In their first serious efforts to end the row, Lt General Harinder Singh, the general officer commanding of the Leh-based 14 Corps, and Commander of the Tibet Military District Maj Gen Liu Lin held a nearly seven-hour meeting on June 6.

The meeting was followed by two rounds of Major General-level talks.

The Indian side has been pitching for the restoration of status quo ante and immediate withdrawal of thousands of Chinese troops from the areas which India considers on its side of the LAC.

Monday’s clashes came two days after the Indian Army Chief Gen. M M Naravane said both sides have begun disengaging from Galwan Valley. He said on Saturday that both sides are “disengaging” in a phased manner.

“We have started from the north, from the area of the Galwan river where a lot of disengagement has taken place. It has been a very fruitful dialogue that we have had,” he had said.

Following the standoff in eastern Ladakh, the two sides have deployed additional troops along the LAC, the de-facto Sino-India border, in North Sikkim, Himachal Pradesh, Uttarakhand and Arunachal Pradesh in the last few days, the sources said.

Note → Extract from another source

8, "hydrogen_bonds_taken_from_them": 1, "ωB97M-V_charge_on_them_e": 0.55, "B3LYP-D4_bonds_to_the_centre_Å": {"ring N of C₅H₅N": [2.006], "H₂O": [2.003, 2.004, 2.017, 2.305]}, "ωB97M-V_chemical_potential_less_that_with_no_outer_waters_kJ_per_mol": -35.6}], "the_first_cluster's_B3LYP-D4_atoms_Å": "Cu 0.000 0.000 0.000; C -2.534 0.918 -1.138; C -3.656 1.722 -1.309; C -3.787 2.871 -0.526; C -2.789 3.175 0.402; C -1.693 2.323 0.513; N -1.575 1.219 -0.245; H -2.394 0.007 -1.720; H -4.410 1.445 -2.047; H -4.658 3.522 -0.637; H -2.850 4.060 1.038; H -0.888 2.522 1.221; O -1.200 -1.558 0.446; O 0.243 -0.559 -2.223; O 1.228 1.583 -0.029; O 1.528 -1.101 0.685; H -1.185 -2.200 -0.308; H -2.147 -1.355 0.660; H -0.208 -1.429 -2.295; H -0.228 0.074 -2.821; H 2.192 1.336 -0.107; H 1.058 2.168 -0.813; H 1.260 -1.989 1.042; H 2.234 -1.303 0.020; O 3.394 1.936 -3.044; H 3.178 1.012 -3.344; H 4.017 2.299 -3.692; O -0.731 -3.083 -1.747; H 0.133 -3.544 -1.601; H -1.307 -3.709 -2.210; O 2.621 -1.886 -5.902; H 1.938 -1.540 -6.498; H 2.425 -2.834 -5.834; O 1.055 -3.647 1.491; H 1.272 -3.978 0.588; H 0.111 -3.833 1.606; O 2.674 -0.623 -3.450; H 2.624 -1.081 -4.322; H 1.757 -0.625 -3.077; O 3.826 1.042 -0.437; H 3.844 1.427 -1.343; H 3.839 0.078 -0.591; O 5.994 -2.583 -0.719; H 6.579 -1.826 -0.554; H 6.402 -3.048 -1.466; O 0.994 2.989 -2.329; H 1.891 2.736 -2.668; H 0.971 3.958 -2.322; O 1.752 -4.039 -1.140; H 2.177 -4.810 -1.546; H 2.405 -3.296 -1.201; O -0.737 1.439 -3.795; H -0.155 2.096 -3.342; H -0.392 1.382 -4.699; O 3.399 -1.830 -1.146; H 4.346 -2.089 -1.034; H 3.289 -1.462 -2.058; O -3.705 -0.969 1.249; H -4.281 -0.543 0.594; H -4.214 -1.731 1.568"}, {"species": "[Cu(C₅H₅N)(H₂O)₂]⁺", "spin": "singlet", "coordination_number": 3, "shape": "distorted T-shaped", "opposite_each_other": ["H₂O and ring N of C₅H₅N"], "bonds_to_the_centre": [{"donor": "ring N of C₅H₅N", "B3LYP-D4_lengths_Å": [1.926], "ωB97M-V_bond_orders": [0.26]}, {"donor": "H₂O", "B3LYP-D4_lengths_Å": [1.986, 2.28], "ωB97M-V_bond_orders": [0.16, 0.07]}], "ωB97M-V_charges_e": {"Cu": 0.74, "C₅H₅N": 0.13, "H₂O, on average": 0.07}, "most_positive_proton": {"on": "O", "ωB97M-V_charge_e": 0.441, "B3LYP-D4_bond_length_Å": 0.971}, "ωB97M-V_levels_eV": {"highest filled": -8.855, "lowest empty": 0.522}, "ωB97M-V_dipole_D": 5.16, "ωB97M-V_SMD_solvation_energy_kJ_per_mol": -249.9, "B3LYP-D4_zero_point_energy_kJ_per_mol": 364.2, "symmetry_number": 1, "searched": {"relaxations by the learned potential": 176, "constitutions ranked by DFT": 4, "forms that DFT began to relax": 9}, "other_forms": [{"form": "[Cu(C₅H₅N)(H₂O)₃]⁺", "spin": "singlet", "shape": "tetrahedral", "donors": {"ring N of C₅H₅N": 1, "H₂O": 3}, "free_energy_above_it_with_no_outer_waters_kJ_per_mol": {"ωB97M-V": 7.8, "PBE0-D3(BJ)": 8.3, "r²SCAN-D4": 3.0, "LC-ωPBE-D3(BJ)": 10.4}}, {"form": "[Cu(C₅H₅N)(H₂O)]⁺", "spin": "singlet", "shape": "linear", "donors": {"ring N of C₅H₅N": 1, "H₂O": 1}, "free_energy_above_it_with_no_outer_waters_kJ_per_mol": {"ωB97M-V": -3.2, "PBE0-D3(BJ)": -4.4, "r²SCAN-D4": 1.0, "LC-ωPBE-D3(BJ)": -5.4}}], "B3LYP-D4_harmonic_wavenumbers_cm⁻¹": "16 53 62 76 96 114 141 173 196 233 321 377 397 406 434 444 591 660 663 708 776 892 974 1017 1042 1048 1056 1085 1092 1149 1224 1318 1373 1474 1510 1578 1581 1625 1658 3201 3213 3216 3223 3228 3748 3760 3820 3840", "B3LYP-D4_atoms_Å": "Cu 0.000 0.000 0.000; C 1.311 1.767 -1.812; C 2.153 2.791 -2.238; C 2.878 3.509 -1.285; C 2.732 3.176 0.064; C 1.869 2.141 0.412; N 1.168 1.445 -0.509; H 0.729 1.184 -2.528; H 2.233 3.014 -3.303; H 3.547 4.318 -1.589; H 3.277 3.708 0.845; H 1.727 1.853 1.456; O -0.359 -1.374 -1.784; O -1.105 -1.202 1.130; H -0.254 -0.941 -2.646; H -1.251 -1.757 -1.806; H -1.800 -1.690 0.656; H -1.541 -0.806 1.902", "forms_compared_with_outer_waters": {"about": "Each is from its own search, and as DFT left it. Their free energies are by ωB97M-V and the learned potential's vibrations, and are unsure by about 10 kJ/mol.", "forms": [{"form": "[Cu(C₅H₅N)(H₂O)₂]⁺", "spin": "singlet", "shape": "T-shaped", "donors": {"ring N of C₅H₅N": 1, "H₂O": 2}, "free_energy_kJ_per_mol": 0}, {"form": "[Cu(C₅H₅N)(H₂O)₃]⁺", "spin": "singlet", "shape": "tetrahedral", "donors": {"ring N of C₅H₅N": 1, "H₂O": 3}, "free_energy_kJ_per_mol": 2}]}, "its_clusters_with_outer_waters": [{"hydrogen_bonds_given_to_the_outer_waters": 4, "hydrogen_bonds_taken_from_them": 2, "ωB97M-V_charge_on_them_e": 0.2, "B3LYP-D4_bonds_to_the_centre_Å": {"ring N of C₅H₅N": [1.924], "H₂O": [1.945, 2.329]}, "ωB97M-V_chemical_potential_less_that_with_no_outer_waters_kJ_per_mol": 2.7}], "the_first_cluster's_B3LYP-D4_atoms_Å": "Cu 0.000 0.000 0.000; C 2.465 1.191 -0.741; C 3.493 2.128 -0.776; C 3.353 3.312 -0.047; C 2.184 3.513 0.690; C 1.201 2.527 0.678; N 1.337 1.383 -0.026; H 2.539 0.256 -1.295; H 4.386 1.924 -1.369; H 4.143 4.066 -0.054; H 2.028 4.422 1.273; H 0.277 2.646 1.245; O 0.560 -1.373 -1.796; O -1.400 -1.250 0.510; H 0.773 -0.879 -2.629; H -0.238 -1.919 -1.960; H -1.708 -1.850 -0.217; H -2.159 -1.057 1.140; O -2.068 -2.745 4.026; H -1.261 -2.884 3.474; H -2.521 -3.602 4.032; O -0.920 -5.332 -0.863; H -1.531 -5.779 -0.258; H -0.118 -5.132 -0.318; O -5.785 -1.607 1.476; H -5.859 -1.543 0.511; H -5.996 -2.534 1.673; O 0.102 -2.755 2.323; H 0.466 -3.535 1.846; H -0.411 -2.269 1.637; O 1.270 -4.638 0.633; H 1.835 -3.941 0.207; H 1.878 -5.333 0.926; O 4.008 0.101 -3.778; H 4.439 -0.253 -4.570; H 4.310 -0.484 -3.037; O 4.806 -1.447 -1.667; H 5.379 -2.182 -1.932; H 4.033 -1.872 -1.214; O 2.459 -1.301 2.087; H 1.597 -1.739 2.285; H 2.259 -0.353 2.058; O 1.284 0.092 -3.959; H 2.276 0.083 -3.935; H 1.048 -0.306 -4.810; O -3.241 -0.864 2.338; H -4.135 -1.158 2.048; H -2.930 -1.543 2.983; O 2.610 -2.490 -0.402; H 1.873 -2.098 -0.935; H 2.603 -1.987 0.449; O -1.763 -2.875 -1.591; H -1.528 -3.813 -1.354; H -2.541 -2.921 -2.166"}], "run_times": ["a search by a learned potential (OrbMol-v2, with a cheap continuum), with single points and forces by B3LYP-D4 in C-PCM water in PySCF, 2 runs (21 to 27 atoms): 403 to 549 s each on 8 vCPUs (AMD EPYC, Intel Xeon).", "relaxation of the likeliest forms by B3LYP-D4 in C-PCM water, in PySCF (27 atoms): 1,674 s on 16 vCPUs (AMD EPYC).", "a search by a learned potential (OrbMol-v2, with a cheap continuum), with single points by B3LYP-D4 in C-PCM water in PySCF (3 atoms): 18 s on 8 vCPUs (AMD EPYC).", "relaxation of the likeliest forms by B3LYP-D4 in C-PCM water, in PySCF (3 atoms): 17 s on 4 vCPUs (AMD EPYC).", "vibrations by B3LYP-D4 in C-PCM water, in PySCF, 2 runs (2 to 3 atoms): 5 to 7 s each on 4 vCPUs (AMD EPYC).", "def2-TZVPD single points in PySCF, in four functionals in SMD water, and in ωB97M-V also in C-PCM and a vacuum, 10 runs (2 to 27 atoms): 5 to 2,213 s each on 4 vCPUs (AMD EPYC, Intel Xeon).", "vibrations by B3LYP-D4 in C-PCM water, in PySCF, 5 runs (15 to 27 atoms): 155 to 1,242 s each on 16 vCPUs (AMD EPYC).", "a search of outer waters by a learned potential (OrbMol-v2, with a cheap continuum), 4 runs (54 to 63 atoms): 873 to 1,628 s each on 32 vCPUs (AMD EPYC, Intel Xeon).", "relaxation with outer waters by B3LYP-D4 in C-PCM water, in PySCF, 2 runs (60 to 63 atoms): 1,298 to 1,520 s each on 32 vCPUs (AMD EPYC).", "def2-TZVPD single points in PySCF, in three functionals in SMD water, 3 runs (57 to 63 atoms): 1,120 to 1,978 s each on 32 vCPUs (AMD EPYC).", "vibrations with outer waters by B3LYP-D4 in C-PCM water, in PySCF, 6 runs (54 to 60 atoms): 1,929 to 3,724 s each on 32 vCPUs (AMD EPYC, Intel Xeon).", "relaxation of the likeliest forms by B3LYP-D4 in C-PCM water, in PySCF (21 atoms): 825 s on 8 vCPUs (Intel Xeon).", "relaxation with outer waters by B3LYP-D4 in C-PCM water, in PySCF, 2 runs (54 to 57 atoms): 973 to 1,450 s each on 16 vCPUs (AMD EPYC).", "def2-TZVPD single points in PySCF, in three functionals in SMD water (54 atoms): 1,660 s on 16 vCPUs (AMD EPYC).", "relaxation by B3LYP-D4 in C-PCM water, in PySCF (2 atoms): 17 s on 4 vCPUs (AMD EPYC)."]}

After the standoff began early last month, the Indian military leadership decided that Indian troops will adopt a firm approach in dealing with the aggressive posturing by the Chinese troops in all disputed areas of Pangong Tso, Galwan Valley, Demchok and Daulat Beg Oldie.

The Chinese Army has been gradually ramping up its strategic reserves in its rear bases near the LAC by rushing in artillery guns, infantry combat vehicles and heavy military equipment.

The trigger for the face-off was China’s stiff opposition to India laying a key road in the Finger area around the Pangong Tso Lake besides construction of another road connecting the Darbuk-Shayok-Daulat Beg Oldie road in Galwan Valley.

The road in the Finger area in Pangong Tso is considered crucial for India to carry out patrols. India has already decided not to stall any border infrastructure projects in eastern Ladakh in view of Chinese protests.

The situation in the area deteriorated after around 250 Chinese and Indian soldiers were engaged in a violent face-off on May 5 and 6. The incident in Pangong Tso was followed by a similar incident in North Sikkim on May 9.